How a pond can keep your home cool
Kevin McCloud on making the most of nature's air conditioning systems
There was a medieval time when meteorologists blamed meteors for the changes in the weather. Comets were responsible for the crops failing and the populous starving. Now it is all our fault and climatologists point to the climate as the driver of big change in our weather systems. Our winters are becoming milder and wetter, and our summers warmer.
Weather is of not necessarily an indication of longer-term climate change. Weather patterns fluctuate in any case. But the past few years have brought a flavour of what is to come. Heat waves, dry landscape and temperatures approaching 40°C. It is as though what they said would come true is becoming a reality, but much quicker than anyone thought.
Climate change is happening
Climate change is happening, we’ve all come to understand that. But in our lifetime? We all thought we had a few more decades to turn our boilers up in winter and ramp up the air con in summer.
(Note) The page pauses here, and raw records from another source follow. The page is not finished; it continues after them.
Laboratory data

- C (3R graphite): unit cell (experimental) a = 2.456 Å
- IrAsTe (pyrite-type derivative, 298 K): unit cell (experimental) a = 6.164 Å
- Sm0.5Ca0.5MnO3 (powder, orthorhombic perovskite, 298 K): unit cell (experimental) a = 5.431 Å, b = 7.552 Å, c = 5.378 Å
- ThPbV2O8 (powder, monazite type): unit cell (experimental) a = 6.96 Å, b = 7.25 Å, c = 6.75 Å
- CdCrO4: unit cell (experimental) a = 5.678 Å, b = 8.723 Å, c = 6.926 Å
- SmInAu2 (Im-3m, powder, W type, disordered cubic subcell, annealed at 500 C): unit cell (experimental) a = 3.488 Å
- CaFe2O4: unit cell (experimental) b = 10.67 Å
- Cs2NaCeCl6 (Fm-3m, cubic elpasolite, 300 K): unit cell (experimental) a = 10.946 Å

Reported measurements

Q: What melting point has been measured for ZnS (P63mc, wurtzite)?
A: 1830 °C.

Task: give the experimental result for Na2Se.
Answer: melting point 875 °C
MgEr₂S₄ has a gap of 2.38 eV.

It takes around 2.3 eV to lift an electron across the gap of Rb₆(PS₅)(P₂S₁₀).

AgBi(PS₃)₂ is a semiconductor with a gap of 1.7 eV.

$E_g$(ZrS₃) = 2.1 eV.

For PtSbS, the gap is zero.

Consider PbSb₂S₄, which has a gap of about 1.13 eV.

The gap in Na₄SnS₄ amounts to 3.25 eV.

Going from Sn₄Se₃S to Cu0.8Ag0.2In5S8, the gap rises from 0.94 eV to 1.34 eV.

The gap of Tl₃PS₄ is approximately 2.2 eV.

Nb (polycrystal, bcc, cold-worked wire) by measurement -> unit cell a = 3.31 Å
NiIn (Pm-3m, β, CsCl type (B2), 50 at.% In) by measurement -> unit cell a = 3.09 Å
Cu12Sb4S13 (I-43m, tetrahedrite) by measurement -> unit cell a = 10.323 Å
LiNi0.65Co0.15Mn0.2O2 (R-3m, powder, α-NaFeO2 type) by measurement -> unit cell a = 2.875 Å, c = 14.245 Å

Measured properties

composition	bulk modulus (experimental) [GPa]
CoO (Fm-3m, halite)	191
MgCaSrYbZn0.5Cu0.5 (amorphous)	18.6
Ho (polycrystal, 298 K)	41
CoSb3 (Im-3, skutterudite)	81
Ge (from single-crystal stiffnesses, 298 K)	77.8
AlB12 (ceramic)	200
Na (Im-3m, bcc)	7.3
Pb (low-temperature limit)	48.79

And air conditioning is a big contributor to greenhouse gases. Although modern machines use refrigerants which are much less damaging to the atmosphere, older units – the vast majority on the planet – do not. They are slowly leaking their gases, which are hundreds of times more contributive to global warming than CO2.
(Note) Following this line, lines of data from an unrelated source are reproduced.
Experimental results

| formula | linear thermal expansion coefficient [10⁻⁶/K], measured |
|---|---|
| BeO (ceramic) | 8.4 |
| SiO2 (amorphous, fused silica, mean coefficient) | 0.5 |
| Si3N4 (ceramic, pure dense) | 3.3 |
| Sr2TiO4 (I4/mmm, powder, K2NiF4 type, along a, 298 to 1273 K) | 12 |
| Zr (in the basal plane, 1100 K) | 4.9 |
| ZnO (in the basal plane, 300 K) | 4.8 |
| Cu (hard drawn) | 17 |
| GaP (298 K) | 4.7 |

Experimental results

compound, source, elastic constant C46 [GPa]
"BiB3O6 (α, 298 K)", experimental, -10
CaSO4(H2O)2 (gypsum), experimental, -1.55
"CaFeSi2O6 (hedenbergite, 298 K)", experimental, -10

Meanwhile developing countries are turning to air con as a technology for their burgeoning middle classes. According to the International Energy Agency, cooling buildings accounts for 16% of all electrical use in buildings and the market for air con globally has risen 4% every year since 2000. To give you a sense of scale, the number of people on the planet equals seven billion and the number of air conditioning units is two billion.
So will one more make a difference? If you have air con installed this summer will it alter the course of our climate’s destruction? The answer is, of course, yes, because you are a contributor to the bigger number – as we all are. It’ll also dent your bank account. On a positive note, there are some good alternatives.
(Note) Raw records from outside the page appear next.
{"formula": "NbI4 (metal-metal bonded pair, for Nb-Nb)", "source": "measured", "bond length [Å]": 3.31}
{"formula": "YFe4Al8 (I4/mmm, ThMn12 type, shortest Fe-Fe distance, 8f-8f, for Fe-Fe)", "source": "measured", "bond length [Å]": 2.52}
{"formula": "CeNiSi2 (Cmcm, CeNiSi2 type, for Ce-Ni)", "source": "measured", "bond length [Å]": 3.167}
{"formula": "VSb (NiAs type, for V-Sb)", "source": "measured", "bond length [Å]": 2.815}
The band gap of MnGa₄ is 0 eV, as it is metallic.

BiMnO₃ is known to have a band gap of 0.9 eV.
Experiments find that HgO (orthorhombic) has a unit cell of a = 6.61 Å, b = 5.53 Å, c = 3.52 Å.
Experiments find that NaTiV(PO4)3 (powder, NASICON) has a unit cell of a = 8.46 Å, c = 21.62 Å.
Experiments find that Ca12Al14O33 (approximately cubic cell) has a unit cell of a = 11.99 Å.
Experiment gives LiF (Fm-3m, NaCl type, derived from density with Avogadro number 6.2e23) a unit cell of a = 4 Å.
Experiment gives BiFeO3 (powder, 15 h milled and sintered, in multiphase mixture) a unit cell of a = 5.58 Å.
Experiment gives Ca2SiO4 (α′, stabiliser present) a unit cell of a = 10.91 Å, c = 6.76 Å.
Band gap
- Nb3O7F: 3.39 eV
- Ba0.4Sr0.6Nb2O6: 3.35 eV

Zr5Re24 is a metal (Eg = 0 eV).

SnZr0.58Ti0.42Se3 is a semiconductor whose band gap is 0.78 eV.

The conduction band of EuZrS3 lies 1.09 eV above its valence band.

Ti0.25Zr0.75 is metallic, so its band gap is 0 eV.

For BaHf0.331Zr0.669S3, Eg = 1.88 eV.

BaZrN2 is a semiconductor with a band gap of about 1.97 eV.

Zr2Si is metallic, so its band gap is 0 eV.

Tc2Zr has no band gap: it is a metal.

GeIrZr is a metallic conductor, and has no band gap.

With a band gap of 1.88 eV, BaHf0.176Zr0.824S3 is a semiconductor.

Air-conditioning alternatives
But looking at the offering from property developers you wouldn’t think so. The average new home has no solar shading, almost no thermal mass, poor cross-ventilation, no stack ventilation and no evaporative cooling. And yet all these technologies can be yours.
You don’t need to be building a new home either. You can exploit the magic of these scientific principles in your own house or flat. Solar shading? Fit external shutters or a deck and canvas awning or a posh brise-soleil to form a canopy over your windows. Or just plant a deciduous tree to shade your home and cool it using the tree’s own mantle of cool humidified air. Trees are nature’s air conditioners.
Thermal mass is very hard to retrofit into a home but it’s not the be-all and end-all. Ventilation is more important. You could fit a light-well over your stairs with an opening skylight above for stack ventilation. It would mean remodelling the roof a little but it would give you a ‘chimney’ through which warm air in the building can rise and then ‘purge’ itself out. The delight of this principle is that just as warm air rises up and out, so it will draw in cool air from open windows and doors at ground level.
This brings me to windows, which should be securely left – but strategically — open in hot weather. If you can work out where a breeze is coming from on any day you can maximise its cooling effect by opening windows on the side it’s coming from and on the opposite side of the house too, to provide cross-ventilation.